Nigerian Nnimmo Bassey, elected chair of Friends of the Earth International and Executive Director of Environmental Rights Action made an impassioned statement on the final day:

"we need to know if the delegates will continue to pretend that there is no problem in the world. That they can construe business as usual. Whether they will yield to arm twisting just because a few dollars are being hoisted about in the corridors. We want to send a clear message to delegates that finding a solution to global warming does not require rocket science......We can't afford to pretend that nothing is going on while the world is burning. Africa must not be killed we are asking that everyone in the halls, all those in the secret rooms should know that what they are doing, the delays constitute nothing short of crime. And this cannnot be tolerated."

 

The flashmob and march inside the conference centre filled the hall outside of the main negotiating room.
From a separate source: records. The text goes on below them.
DFT results

When ScGa3O6 (space group R3, rhombohedral) (carriers: electrons) is calculated with PBEsol, with HSE06's band energies, the relative contribution of acoustic phonons to the resistivity for conduction electrons, to the nearest 5 per cent is 5 % and the electron density-of-states effective mass (HSE06) is 0.33 m_e.
When ordered Ga0.5Al0.5P (space group P-4m2, tetragonal) (carriers: electrons) is calculated with PBEsol, with HSE06's band energies, the relative contribution of acoustic phonons to the resistivity for conduction electrons, to the nearest 5 per cent is 35 %, the electron density-of-states effective mass (HSE06) is 1.05 m_e and the valley factor for n-type carriers is 3.2.
When wurtzite AlSb (space group P63mc) (carriers: electrons) is calculated with PBEsol, with HSE06's band energies, the relative contribution of acoustic phonons to the resistivity for conduction electrons, to the nearest 5 per cent is 35 % and the electron density-of-states effective mass (HSE06) is 1.05 m_e.
We ran PBEsol, with HSE06's band energies on Zn2AuAlSe4 (space group I-42m, tetragonal) (carriers: electrons) and found that its relative contribution of acoustic phonons to the resistivity for conduction electrons, to the nearest 5 per cent is 5 % and its electron density-of-states effective mass (HSE06) is 0.13 m_e.
When ordered Ge0.125Si0.875C (space group P-4m2, tetragonal) (carriers: electrons) is calculated with PBEsol, with HSE06's band energies, the relative contribution of acoustic phonons to the resistivity for conduction electrons, to the nearest 5 per cent is 30 % and the electron density-of-states effective mass (HSE06) is 0.48 m_e.
When LaBiO3 (space group R-3) (carriers: electrons) is calculated with PBEsol, with HSE06's band energies, the relative contribution of acoustic phonons to the resistivity for conduction electrons, to the nearest 5 per cent is 10 % and the electron density-of-states effective mass (HSE06) is 2.07 m_e.
When BaMg2Sb2 (space group P-3m1, trigonal) (carriers: electrons) is calculated with PBEsol, with HSE06's band energies, the relative contribution of acoustic phonons to the resistivity for conduction electrons, to the nearest 5 per cent is 10 % and the electron density-of-states effective mass (HSE06) is 1.17 m_e.
We ran PBEsol, with HSE06's band energies on Cd2P2Se6 (space group R-3) and found that its relative contribution of acoustic phonons to the resistivity for conduction electrons, to the nearest 5 per cent is 0.00 %, its electron momentum scattering time is 28 fs, its mobility of electrons along the most favourable axis, calculated with full matrix elements is 290 cm²/Vs, its n-type Seebeck coefficient magnitude predicted by that model for 10¹⁸ carriers/cm³ is 320 uV/K, its electron density-of-states effective mass (HSE06) is 0.27 m_e and its μn (basal plane) is 290 cm²/Vs.
When ordered Mg0.75Hg0.25Te (space group I-42m, tetragonal) (carriers: electrons) is calculated with PBEsol, with HSE06's band energies, the relative contribution of acoustic phonons to the resistivity for conduction electrons, to the nearest 5 per cent is 0.00 % and the electron density-of-states effective mass (HSE06) is 0.18 m_e.
When ordered Mg0.125Zn0.875Se (space group F-43m, cubic) is calculated with PBEsol, with HSE06's band energies, the relative contribution of acoustic phonons to the resistivity for conduction electrons, to the nearest 5 per cent is 0.00 %, the electron momentum scattering time is 53 fs, the mobility of electrons along the most favourable axis, calculated with full matrix elements is 630 cm²/Vs, the n-type Seebeck coefficient magnitude predicted by that model for 10¹⁸ carriers/cm³ is 220 uV/K, the electron density-of-states effective mass (HSE06) is 0.14 m_e and the electron weighted mobility μw (mobility × DOS mass^(3/2)) is 33 cm²/Vs.
We ran PBEsol, with HSE06's band energies on As2Te2Se (space group R-3m, rhombohedral) (carriers: electrons) and found that its relative contribution of acoustic phonons to the resistivity for conduction electrons, to the nearest 5 per cent is 0.00 % and its electron density-of-states effective mass (HSE06) is 0.15 m_e.
When AgCuAl2S4 (space group I-42m) is calculated with PBEsol, with HSE06's band energies, the relative contribution of acoustic phonons to the resistivity for conduction electrons, to the nearest 5 per cent is 5 %, the electron momentum scattering time is 71 fs, the mobility of electrons along the most favourable axis, calculated with full matrix elements is 500 cm²/Vs, the n-type Seebeck coefficient magnitude predicted by that model for 10¹⁸ carriers/cm³ is 270 uV/K, the electron density-of-states effective mass (HSE06) is 0.25 m_e and the basal-plane electron mobility (tetragonal, trigonal or hexagonal crystal) is 500 cm²/Vs.
We ran PBEsol, with HSE06's band energies on CuHgZnAlS4 (space group I-4, tetragonal) (carriers: electrons) and found that its relative contribution of acoustic phonons to the resistivity for conduction electrons, to the nearest 5 per cent is 5 % and its electron density-of-states effective mass (HSE06) is 0.21 m_e.
We ran PBEsol, with HSE06's band energies on chalcopyrite CuBS2 (carriers: both) and found that its relative contribution of acoustic phonons to the resistivity for conduction electrons, to the nearest 5 per cent is 30 %, its electron density-of-states effective mass (HSE06) is 0.43 m_e, its hole mobility along the highest-mobility axis (full matrix elements) is 510 cm²/Vs, its basal-plane hole mobility (tetragonal, trigonal or hexagonal crystal) is 390 cm²/Vs, its μh along c (tetragonal, trigonal or hexagonal) is 510 cm²/Vs and its weighted hole mobility μ(m*_DOS/me)^(3/2) is 290 cm²/Vs.
When ordered Cd0.5Zn0.5Se (space group P3m1, trigonal) (carriers: electrons) is calculated with PBEsol, with HSE06's band energies, the relative contribution of acoustic phonons to the resistivity for conduction electrons, to the nearest 5 per cent is 5 % and the electron density-of-states effective mass (HSE06) is 0.13 m_e.
When Mg3TeO6 (space group R3, rhombohedral) (carriers: electrons) is calculated with PBEsol, with HSE06's band energies, the relative contribution of acoustic phonons to the resistivity for conduction electrons, to the nearest 5 per cent is 5 % and the electron density-of-states effective mass (HSE06) is 0.45 m_e.
We ran PBEsol, with HSE06's band energies on 2H-MoSe2 and found that its relative contribution of acoustic phonons to the resistivity for conduction electrons, to the nearest 5 per cent is 15 %, its electron momentum scattering time is 53 fs, its mobility of electrons along the most favourable axis, calculated with full matrix elements is 170 cm²/Vs, its n-type Seebeck coefficient magnitude predicted by that model for 10¹⁸ carriers/cm³ is 510 uV/K, its electron density-of-states effective mass (HSE06) is 2.01 m_e and its basal-plane electron mobility (tetragonal, trigonal or hexagonal crystal) is 150 cm²/Vs.
We ran PBEsol, with HSE06's band energies on Ag2HgSiTeS3 (space group Cm, monoclinic) and found that its relative contribution of acoustic phonons to the resistivity for conduction electrons, to the nearest 5 per cent is 5 %, its electron momentum scattering time is 41 fs, its mobility of electrons along the most favourable axis, calculated with full matrix elements is 350 cm²/Vs, its n-type Seebeck coefficient magnitude predicted by that model for 10¹⁸ carriers/cm³ is 290 uV/K, its electron density-of-states effective mass (HSE06) is 0.24 m_e and its electron weighted mobility μw (mobility × DOS mass^(3/2)) is 35 cm²/Vs.
When stannite-type CuZn2GaSe4 (carriers: electrons) is calculated with PBEsol, with HSE06's band energies, the relative contribution of acoustic phonons to the resistivity for conduction electrons, to the nearest 5 per cent is 0.00 % and the electron density-of-states effective mass (HSE06) is 0.13 m_e.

According to a 350.org media release civil society representatives, including many from youth organisations, stood side-by-side with delegates from some of the world's most vulnerable countries and sang traditional South African freedom songs and chanted slogans like, "Listen to the People, Not the Polluters."

"We are all the people of Africa. We are all people of the islands," said Kumi Naidoo, the Durban-born Executive Director of Greenpeace International. Naidoo appealed directly to the United States to step out of the way of progress. "President Obama, do not listen to the CEOs of fossil fuel companies. Listen to the people."

Green Climate Fund

While on Thursday night European banks were bailed out and the Euro stabilised to the tune of $200 billion, not a cent has yet been contributed to the Green Climate Fund for assisting developing countries to adapt to climate change.

Jason Anderson, Head of European Climate and Energy Policy at WWF, said: "$200 billion was mobilised to stabilise the euro currency yesterday. We need that kind of deciseveness to ensure that the Green Climate Fund does not remain an empty shell"

Developing countries and some civil society organisations are particularly concerned that the Green Climate Fund will be based in Washington and administered by the World Bank, which is what the US is pushing for.

Friends of the Earth issued a report in June 2011 saying that World Bank dirty investments are fueling climate change. Many developing countries have direct experience of the practices of the World Bank and prefer the fund sectretariat to be based in either the UN offices in Geneva or the UNFFC offices in Bonn.

It is a long night for negotiators. But any deal made seems likely to shift the burden of emission cuts onto those nations who have least contributed historically to the build up of atmospheric greenhouse gases in the atmosphere. While Africa faces climate impacts of above the global average for rise in temperatures, more drought and precipitation extreme events that will impact on agriculture and food security.